The fairy-tale beginning isn't restricted to fiction. It's omnipresent in real life, too. Referring to a golden era in one's life is a common ploy used to drive home a point.
For example, the woman whose waistline is now more of a wasteline looks at her reflection and sighs with regret at what has been lost (or gained in this case) to the ravages of time and childbearing. She consoles herself with the recollection of a time when she had an hourglass figure which was the envy of all her friends. Looking back, she recalls the envious comments from her more generously endowed peers and how she used to say with a laugh, "No, I don't believe in dieting. I eat what I want". This was followed by a discussion of metabolism and her best friend commenting ruefully that she only had to look at food for the calories to pile on.
So, she thinks of her golden age, her once upon a time.
There are many such moments within family settings. The sedate-looking, 50-something dad telling his disbelieving sons that in his heyday he was a star athlete and into sports in a big way.
They look at the sagging figure on the couch and try to visualise their father as a young jock. But, however hard they try, the two dichotomous images - past and present - are difficult to reconcile.
Depending on their relationship with this parent, they will either break up with laughter only to sober up when they glimpse the hurt expression on his face or they will sit there in silence, respectful of the fact that he is supposedly older and wiser and they have been taught better than to argue with their elders.
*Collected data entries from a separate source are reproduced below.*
Ir 5.43 4.694 6.403
Ir 8.133 4.695 6.401
Ir 10.835 4.694 6.403
Ir 4.068 7.042 6.394
Ir 6.783 7.036 6.403
Ir 9.482 7.037 6.403
Ir 12.197 7.042 6.394
Ir 1.356 0.783 8.563
Ir 4.064 0.783 8.564
Ir 6.767 0.765 8.569
Ir 9.497 0.765 8.568
Ir 2.71 3.128 8.564
Ir 5.406 3.121 8.621
Ir 8.131 3.054 8.602
Ir 10.857 3.122 8.622
Ir 4.046 5.478 8.569
Ir 6.71 5.514 8.602
Ir 9.555 5.517 8.602
Ir 12.219 5.479 8.567
Ir 5.411 7.842 8.569
Ir 8.133 7.841 8.622
Ir 10.854 7.843 8.567
Ir 13.555 7.826 8.566
Co 6.896 3.981 10.549
Co 9.354 3.986 10.546
Co 8.125 6.109 10.547
Co 8.127 4.69 12.375

A slab (Co4Ir64, net moment 8.5 μB), relaxed in RPBE with the first 32 atoms held:
68
Lattice="10.9924 0 0 5.4962 9.5197 0 0 0 25.4431" pbc="T T F"
Ir 1.375 0.794 2.027
Ir 4.122 0.794 2.027
Ir 6.871 0.794 2.027
Ir 9.619 0.794 2.027
Ir 2.748 3.173 2.027
Ir 5.496 3.173 2.027
Ir 8.244 3.173 2.027
Ir 10.992 3.173 2.027
Ir 4.122 5.553 2.027
Ir 6.871 5.553 2.027
Ir 9.619 5.553 2.027
Ir 12.367 5.553 2.027
Ir 5.496 7.933 2.027
Ir 8.244 7.933 2.027
Ir 10.992 7.933 2.027
Ir 13.74 7.933 2.027
Ir 2.748 1.586 4.272
Ir 5.496 1.586 4.272
Ir 8.244 1.586 4.272
Ir 10.992 1.586 4.272
Ir 4.122 3.966 4.272
Ir 6.871 3.966 4.272
Ir 9.619 3.966 4.272
Ir 12.367 3.966 4.272
Ir 5.496 6.347 4.272
Ir 8.244 6.347 4.272
Ir 10.992 6.347 4.272
Ir 13.74 6.347 4.272
Ir 6.871 8.727 4.272
Ir 9.619 8.727 4.272
Ir 12.367 8.727 4.272
Ir 15.115 8.727 4.272
Ir 0.007 0.002 6.49
Ir 5.492 -0.001 6.479
Ir 8.239 0.003 6.478
Ir 1.381 2.373 6.495
Ir 4.12 2.377 6.479
Ir 6.861 2.375 6.497
Ir 9.615 2.38 6.481
Ir 2.748 4.758 6.472
Ir 5.497 4.754 6.478
Ir 8.243 4.757 6.481
Ir 10.99 4.758 6.475
Ir 4.127 7.142 6.478
Ir 6.875 7.145 6.49
Ir 9.615 7.15 6.495
Ir 12.365 7.14 6.472
Ir 8.242 9.519 6.481
Ir 4.138 0.802 8.649
Ir 6.889 0.787 8.743
Ir 9.592 0.793 8.684
Ir 2.729 3.201 8.728
Ir 5.5 3.193 8.744
Ir 8.252 3.178 8.691
Ir 10.979 3.185 8.683
Ir 6.857 5.531 8.684
Ir 9.622 5.535 8.683
Ir 4.122 5.555 8.674
Ir 12.37 5.555 8.674
Ir 5.499 7.934 8.735
Ir 11.007 7.903 8.728
Ir 13.742 7.932 8.674
Ir 1.31 0.839 8.753
Ir 8.251 7.855 8.753
Co 2.871 1.456 10.689
Co 5.335 1.494 10.695
Co 7.137 8.881 10.692
Co 9.567 8.898 10.689

A slab (Co4Ir64, net moment 8.6 μB), relaxed in RPBE with the first 32 atoms held:
68
Lattice="10.9924 0 0 5.4962 9.5197 0 0 0 25.4431" pbc="T T F"
Ir 1.375 0.794 2.027
Ir 4.122 0.794 2.027
Ir 6.871 0.794 2.027
Ir 9.619 0.794 2.027
Ir 2.748 3.173 2.027
Ir 5.496 3.173 2.027
Ir 8.244 3.173 2.027
Ir 10.992 3.173 2.027
Ir 4.122 5.553 2.027
Ir 6.871 5.553 2.027
Ir 9.619 5.553 2.027
Ir 12.367 5.553 2.027
Ir 5.496 7.933 2.027
Ir 8.244 7.933 2.027
Ir 10.992 7.933 2.027
Ir 13.74 7.933 2.027
Ir 2.748 1.586 4.272
Ir 5.496 1.586 4.272
Ir 8.244 1.586 4.272
Ir 10.992 1.586 4.272
Ir 4.122 3.966 4.272
Ir 6.871 3.966 4.272
Ir 9.619 3.966 4.272
Ir 12.367 3.966 4.272
Ir 5.496 6.347 4.272
Ir 8.244 6.347 4.272
Ir 10.992 6.347 4.272
Ir 13.74 6.347 4.272
Ir 6.871 8.727 4.272
Ir 9.619 8.727 4.272
Ir 12.367 8.727 4.272
Ir 15.115 8.727 4.272
Ir 2.754 0.003 6.483
Ir 10.987 0.003 6.483
Ir 1.374 2.38 6.475
Ir 4.123 2.374 6.483
Ir 6.87 2.371 6.474
Ir 9.618 2.374 6.483
Ir 5.49 4.756 6.473
Ir 8.251 4.756 6.473
Ir 10.998 4.763 6.483
Ir 13.736 4.763 6.483
Ir 6.87 7.147 6.473
Ir 9.625 7.144 6.471
Ir 12.367 7.148 6.496
Ir 15.108 7.144 6.471
Ir 10.999 9.516 6.497
Ir 13.734 9.516 6.497
Ir 1.374 0.799 8.682
Ir 4.091 0.811 8.746
Ir 9.65 0.811 8.746
Ir 6.87 0.873 8.715
Ir 2.744 3.171 8.682
Ir 5.495 3.194 8.677
Ir 8.246 3.194 8.677
Ir 10.997 3.171 8.682
Ir 4.14 5.542 8.676
Ir 9.601 5.542 8.676
Ir 12.367 5.523 8.745
Ir 6.87 5.553 8.674
Ir 5.514 7.924 8.676
Ir 8.227 7.924 8.676
Ir 10.927 7.891 8.714
Ir 13.806 7.891 8.715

Or a mother telling her children about how handsome their father was when she first knew him with this thick mane of hair. He used to keep it long, she adds wistfully, as was the fashion in those days. Just then a follicle-challenged man walks into the room and finds himself the cynosure of all eyes, each wondering about the cruel hand of fate.
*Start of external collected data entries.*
Zn -11.475 2.39 -2.907
Al -8.511 0.735 -2.625
Al -3.232 0.716 -2.569
Zn -8.647 7.271 -2.564
Al -16.982 8.714 -2.633
Zn -5.846 2.25 -2.527
Zn -14.185 4.006 -2.492
Zn -8.653 3.968 -2.487
Zn -11.434 5.614 -2.485
Zn -5.956 5.6 -2.464
Zn -14.115 7.29 -2.542
Al -11.406 8.807 -2.541
Al -10.442 0.78 -1.023
N -8.67 0.704 -0.748
N -3.28 0.665 -0.694
N -11.49 8.877 -0.677
N -6.033 8.893 -0.709
O -5.839 2.262 -0.496
O -8.623 3.955 -0.521
O -3.153 4.028 -0.521
O -11.36 5.568 -0.522
O -5.875 5.627 -0.501
O -14.089 7.325 -0.514
O -8.615 7.265 -0.512
O -11.355 2.173 -0.368
Zn -2.451 2.318 -0.14
Al -7.801 8.783 -0.089
Zn -7.772 2.279 -0.009
Zn -10.567 7.286 -0.024
Zn -5.037 7.322 -0.013
Al -13.222 8.837 -0.022

Al in place of one O atom (Al17N16O31Zn32, charge +1), loosely relaxed in r2SCAN+rVV10:
96
Lattice="-10.9684 0 0 -5.4842 9.5769 0 -5.4842 0 -10.2203" pbc="T T T"
Zn -13.312 2.29 -10.189
Zn -10.614 7.31 -10.203
Zn -15.994 7.352 -10.197
Zn -10.483 3.938 -10.116
Zn -13.262 5.56 -10.113
Zn -16.11 3.936 -10.011
Al -7.45 3.847 -8.982
N -10.455 0.642 -8.378
N -15.903 0.794 -8.384
N -18.663 8.851 -8.38
N -13.169 8.959 -8.382
O -13.343 2.294 -8.152
O -10.761 4.007 -8.169
O -7.919 5.385 -8.223
O -16.081 7.208 -8.168
O -10.577 7.366 -8.18
O -8.137 2.471 -8.142
O -13.341 5.625 -8.147
Al -14.161 0.73 -7.687
Al -8.718 0.801 -7.707
Zn -11.43 2.202 -7.677
Zn -16.424 2.61 -7.722
Zn -8.596 7.229 -7.728
Zn -14.113 7.37 -7.671
Al -16.924 8.771 -7.693
Al -11.432 8.932 -7.696
Zn -16.44 5.308 -7.574
Zn -11.509 5.725 -7.569
Zn -14.279 4.002 -7.49
Zn -9.153 4.058 -7.193
N -14.233 0.663 -5.816
N -8.741 0.708 -5.841
N -16.973 8.865 -5.833
N -11.494 8.912 -5.837
O -5.834 2.309 -5.687
O -8.571 7.265 -5.686
O -11.326 2.247 -5.624
O -16.84 5.565 -5.638
O -11.339 5.633 -5.6
O -14.072 7.319 -5.618
O -13.973 3.981 -5.444
O -8.66 3.988 -5.4
Al -10.467 0.702 -5.159
Al -5.015 0.761 -5.169
Zn -10.504 7.364 -5.152
Al -18.707 8.804 -5.164
Al -13.222 8.867 -5.154
Zn -13.268 2.209 -5.114
Zn -7.762 2.254 -5.125
Zn -16.036 7.289 -5.145
Zn -15.906 3.955 -5.025
Zn -10.604 3.953 -4.964
Zn -7.705 5.634 -4.987
Zn -13.206 5.683 -4.968
N -10.387 0.622 -3.298
N -4.964 0.701 -3.3
N -13.148 8.907 -3.286
N -7.677 8.853 -3.294
O -7.834 2.285 -3.067
O -16.088 7.274 -3.092
O -10.545 7.343 -3.11
O -13.317 2.227 -2.988
O -10.584 3.976 -3.036
O -5.046 3.973 -3.029
O -7.818 5.578 -3.015
O -13.285 5.641 -2.932
Zn -11.298 2.211 -2.684
Al -8.667 0.743 -2.584
Al -3.246 0.66 -2.643
Zn -5.899 2.257 -2.554
Zn -14.14 3.952 -2.571
Zn -14.17 7.392 -2.631
Al -16.918 8.818 -2.593
Al -11.43 8.847 -2.593
Zn -5.944 5.602 -2.452
Zn -11.336 5.665 -2.532
Zn -8.614 7.299 -2.537
Zn -8.708 3.943 -2.439
N -3.338 0.58 -0.766
N -8.732 0.708 -0.713
O -11.267 2.202 -0.691
N -11.514 8.871 -0.719
N -6.024 8.892 -0.715
O -11.293 5.655 -0.564
O -14.171 7.392 -0.561
Zn -2.202 2.05 -0.513
O -5.852 2.278 -0.51
O -5.876 5.564 -0.482
O -8.577 7.27 -0.5
O -8.753 3.965 -0.445
O -2.996 3.952 -0.342
Zn -13.179 5.834 -0.32
Al -10.462 0.726 -0.045
Al -5.04 0.719 -0.02
Al -7.753 8.808 -0.019
Al -13.239 8.87 -0.028

Al in place of one O atom (Al17N16O31Zn32, charge +3), loosely relaxed in r2SCAN+rVV10:
96
Lattice="-10.9684 0 0 -5.4842 9.5769 0 -5.4842 0 -10.2203" pbc="T T T"
Al -16.016 0.805 -10.2
Zn -13.248 2.272 -10.197
Zn -16.071 7.281 -10.212
Zn -10.646 7.393 -10.215
Zn -10.478 3.934 -10.116
Zn -13.154 5.63 -10.107
Zn -15.689 4.03 -9.725
Al -18.143 3.855 -9.33
N -10.409 0.697 -8.386
O -7.689 5.305 -8.35
N -18.648 8.865 -8.376
N -13.155 8.928 -8.382
N -4.933 0.717 -8.344
O -7.76 2.48 -8.262
O -10.613 3.993 -8.163
O -16.068 7.253 -8.186
O -10.561 7.298 -8.192
O -13.348 2.293 -8.144
O -13.347 5.598 -8.135
Al -14.16 0.718 -7.667
Al -8.655 0.812 -7.738
Zn -11.393 2.239 -7.658
Zn -8.592 7.242 -7.741
Zn -14.116 7.364 -7.65
Al -16.897 8.822 -7.699
Al -11.423 8.844 -7.68
Zn -5.745 2.319 -7.602
Zn -16.714 5.466 -7.635
Zn -11.471 5.653 -7.553
Zn -14.184 3.967 -7.511
Zn -8.895 4.011 -7.343
N -8.738 0.743 -5.866
N -14.24 0.677 -5.799
N -16.966 8.898 -5.838
N -11.496 8.877 -5.824
O -16.821 5.565 -5.697
O -8.576 7.256 -5.717
O -11.348 2.286 -5.615
O -5.84 2.294 -5.642
O -11.374 5.603 -5.585
O -14.083 7.317 -5.605
O -14.095 3.99 -5.543
O -8.623 3.995 -5.484
Al -10.476 0.746 -5.155
Zn -16.045 7.313 -5.159
Al -18.707 8.802 -5.181
Al -13.234 8.878 -5.155
Al -5.019 0.724 -5.147
Zn -13.278 2.234 -5.121
Zn -7.791 2.258 -5.066
Zn -10.521 7.32 -5.121
Zn -10.532 3.965 -4.98
Zn -5.025 3.962 -4.976
Zn -7.7 5.644 -4.994
Zn -13.229 5.664 -4.973
N -10.427 0.691 -3.268
N -4.997 0.672 -3.293
N -7.695 8.828 -3.315
N -13.184 8.938 -3.283
O -16.118 7.306 -3.107
O -10.591 7.291 -3.055
O -13.326 2.216 -2.951
O -7.837 2.295 -3.049
O -10.557 3.977 -3.016
O -5.073 3.975 -3.012
O -7.803 5.589 -3.037
O -13.299 5.638 -2.893
Al -3.278 0.61 -2.677
Zn -14.212 7.423 -2.685
Al -8.699 0.771 -2.563
Zn -5.901 2.239 -2.555
Zn -11.314 2.271 -2.604
Zn -14.172 3.942 -2.6
Al -11.469 8.824 -2.583
Al -16.947 8.852 -2.6
Zn -8.636 7.289 -2.541
Zn -8.673 3.964 -2.444
Zn -11.345 5.611 -2.44
Zn -5.942 5.63 -2.449
N -3.401 0.494 -0.802
N -8.805 0.774 -0.687
N -11.565 8.838 -0.706
N -6.071 8.983 -0.72
Zn -2.342 1.987 -0.638
O -14.232 7.463 -0.59
O -5.827 2.27 -0.517
O -8.581 4 -0.459
O -5.8 5.597 -0.484
Zn -13.339 5.865 -0.491
O -8.629 7.235 -0.494
O -2.969 3.923 -0.406
O -11.451 5.401 -0.37
O -11.45 2.467 -0.308
Al -5.066 0.689 -0.026
Al -7.793 8.783 -0.019
Al -13.291 8.908 -0.021

Al in place of one O atom (Al17N16O31Zn32, charge +5), loosely relaxed in r2SCAN+rVV10:
96
Lattice="-10.9684 0 0 -5.4842 9.5769 0 -5.4842 0 -10.2203" pbc="T T T"
Al -16.016 0.804 -10.175
Zn -13.25 2.264 -10.214
Zn -16.066 7.278 -10.211
Zn -10.484 3.954 -10.05
O -17.021 5.262 -10.144
Zn -13.172 5.621 -10.086
Al -18.147 3.973 -9.343
N -10.412 0.731 -8.39
N -18.646 8.855 -8.374
N -13.152 8.934 -8.377
N -4.923 0.649 -8.335
O -13.338 2.25 -8.159
O -7.768 2.527 -8.234
O -7.748 5.265 -8.174
O -10.574 7.258 -8.173
O -16.028 7.359 -8.207
O -10.646 3.997 -8.071
O -13.329 5.621 -8.099
Zn -8.624 7.241 -7.786
Al -14.169 0.695 -7.657
Al -8.683 0.79 -7.739
Al -11.425 8.787 -7.683
Al -16.902 8.887 -7.706
Zn -11.384 2.228 -7.631
Zn -14.112 7.381 -7.634
Zn -6 1.971 -7.528
Zn -11.446 5.668 -7.461
Zn -17.045 5.941 -7.511
Zn -13.813 3.93 -7.444
Zn -8.911 3.945 -7.262
N -8.732 0.742 -5.874
N -14.245 0.661 -5.796
N -16.967 8.892 -5.848
N -11.5 8.889 -5.831
O -16.806 5.584 -5.667
O -8.559 7.26 -5.742
O -5.846 2.283 -5.636
O -14.097 7.335 -5.599
O -11.361 2.273 -5.548
O -14.096 3.969 -5.529
O -8.623 3.985 -5.383
O -11.39 5.597 -5.402
Al -10.46 0.711 -5.162
Zn -10.461 7.386 -5.167
Al -18.699 8.803 -5.173
Al -5.009 0.719 -5.121
Zn -13.319 2.201 -5.093
Zn -7.779 2.227 -5.05
Zn -16.044 7.341 -5.102
Al -13.227 8.881 -5.148
Zn -10.507 3.916 -4.972
Zn -5.041 3.952 -5.01
Zn -13.336 5.674 -5.011
Zn -7.698 5.669 -4.992
N -10.4 0.655 -3.279
N -4.982 0.686 -3.276
N -13.17 8.932 -3.282
N -7.68 8.851 -3.31
O -7.802 2.246 -3.061
O -7.772 5.662 -3.056
O -16.115 7.305 -3.085
O -10.54 7.349 -3.086
O -13.338 2.231 -2.957
O -5.102 3.983 -3.047
Zn -11.369 5.675 -3.022
O -13.309 5.621 -2.859
Zn -11.39 2.206 -2.847
O -10.54 3.964 -2.816
Zn -14.237 7.474 -2.665
Al -3.269 0.616 -2.648
Zn -14.236 3.911 -2.557
Zn -8.448 3.969 -2.581
Al -16.945 8.844 -2.575
Al -11.459 8.845 -2.578
Al -8.689 0.757 -2.546
Zn -5.87 2.243 -2.515
Zn -8.609 7.326 -2.506
Zn -5.921 5.632 -2.412
N -3.382 0.507 -0.781
Zn -13.218 5.847 -0.771
N -8.813 0.764 -0.679
Zn -10.33 3.976 -0.709
N -11.555 8.83 -0.704
N -6.06 8.976 -0.703
O -8.469 3.995 -0.564
O -14.192 7.417 -0.579
Zn -2.341 2.003 -0.543
O -5.817 2.285 -0.494
O -5.811 5.594 -0.456
O -8.641 7.228 -0.475
O -2.996 3.947 -0.398
O -11.487 2.503 -0.083
Al -5.06 0.701 -0.03
Zn -5.131 7.371 -0.003
Al -7.786 8.778 -0.012
Al -13.288 8.887 -0.019

Al in place of one O atom (Al17N16O31Zn32, charge -1, atomic moments summing to 1.1 μB), loosely relaxed in r2SCAN+rVV10:
96
Lattice="-10.9684 0 0 -5.4842 9.5769 0 -5.4842 0 -10.2203" pbc="T T T"
Zn -10.446 3.953 -10.163
Zn -13.181 5.609 -10.204
Zn -16.042 7.279 -10.198
Zn -18.626 5.582 -10.11
N -4.962 0.627 -8.365
N -10.458 0.706 -8.391
N -13.205 8.848 -8.355
N -18.673 8.93 -8.365
O -13.265 2.244 -8.201
O -7.946 2.167 -8.209
O -10.474 3.959 -8.187
O -13.191 5.618 -8.229
O -8.032 5.751 -8.18
O -10.637 7.3 -8.219
O -16.097 7.414 -8.161
Al -16.45 4.135 -8.146
Zn -14.147 3.967 -7.757
Al -8.758 0.668 -7.688
Al -14.197 0.771 -7.681
Zn -11.342 2.292 -7.676
Zn -14.148 7.241 -7.687
Zn -8.762 7.453 -7.669
Al -11.476 8.792 -7.692
Al -16.953 8.925 -7.687
Zn -8.544 3.953 -7.608
Zn -11.349 5.58 -7.614
Zn -6.048 2.005 -7.505
Zn -17.237 6.084 -7.25
N -8.788 0.65 -5.817
N -14.262 0.68 -5.809
N -17.01 8.904 -5.816
N -11.512 8.873 -5.82
O -14.085 3.968 -5.703
O -11.363 2.258 -5.634
O -8.637 3.964 -5.612
O -11.361 5.598 -5.638
O -14.09 7.305 -5.637
O -8.629 7.332 -5.626
O -5.907 2.173 -5.485
O -16.912 5.757 -5.331
Zn -16.029 3.984 -5.242
Al -10.511 0.736 -5.125
Al -5.004 0.682 -5.076
Zn -7.85 2.232 -5.116
Zn -13.33 2.271 -5.133
Zn -10.519 3.943 -5.087
Zn -13.262 5.598 -5.101
Zn -10.573 7.308 -5.109
Al -18.73 8.849 -5.112
Al -13.238 8.827 -5.127
Zn -7.859 5.624 -4.989
Zn -15.979 7.426 -5.011
N -10.416 0.664 -3.267
N -13.153 8.871 -3.258
N -4.916 0.641 -3.221
O -5.071 3.954 -3.188
N -7.666 8.885 -3.247
O -7.832 2.217 -3.097
O -13.332 2.261 -3.094
O -10.554 3.953 -3.115
O -13.318 5.585 -3.129
O -10.579 7.302 -3.092
O -7.845 5.634 -3.039
O -16.027 7.33 -3.002
Al -8.687 0.708 -2.57
Al -3.187 0.728 -2.555
Zn -11.385 2.242 -2.611
Zn -5.871 2.26 -2.613
Zn -8.653 3.929 -2.615
Zn -11.441 5.6 -2.568
Zn -5.927 5.591 -2.573
Al -11.428 8.819 -2.552
Zn -14.198 3.954 -2.52
Zn -14.078 7.292 -2.53
Zn -8.649 7.337 -2.526
Al -16.911 8.841 -2.541
N -8.752 0.665 -0.702
N -3.245 0.686 -0.693
O -8.415 3.946 -0.692
N -11.489 8.877 -0.689
N -6.015 8.879 -0.681
O -11.3 2.24 -0.615
O -5.813 2.266 -0.56
O -3.093 3.976 -0.551
O -11.32 5.601 -0.635
O -5.816 5.582 -0.582
O -14.042 7.283 -0.508
O -8.601 7.3 -0.503
Zn -10.276 3.941 -0.105
Al -10.489 0.733 -0.019
Al -4.988 0.737 -0.036
Zn -7.756 2.23 -0.025
Zn -2.255 2.271 -0.006
Zn -5.035 7.293 -0.042
Al -13.225 8.83 -0.011
Al -7.749 8.829 -0.002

I recall a short story by the well-known Indian writer Khushwant Singh which was included in an English textbook back home. He made a very telling point on the same subject regarding his grandmother whom he had always known as a wizened old lady. He was told stories about the beauty she used to be and he just couldn't imagine her being young and attractive. It was as unbelievable as a fairy tale.
But, all these examples are testimony to a past that had its moments. At least there was a period one could look back on and bask in that faded glory. The light might have dimmed but the warmth lingers on. Isn't this better than not having anything one can recall with pride?
However, there is another facet to this phenomenon. People you meet who might be long in the tooth but whose beauty has not been obscured by the mists of time. Their stories of past glory are credible as you can see the magnificent foundation of the edifice even among the ruins.
Then there is the other side of the coin. The rags to riches story. Here the once-upon-a-time is about humble beginnings and the rise from obscurity to the dizzy heights of celebrity status or stardom.
These tales are so much more satisfying to read and are truly inspirational. Their success stories against all odds are what legends are all about. You read about a deprived childhood spent in extreme penury, devoid of all the comforts most of us take for granted and how they rose above all this to make their tryst with fame and fortune.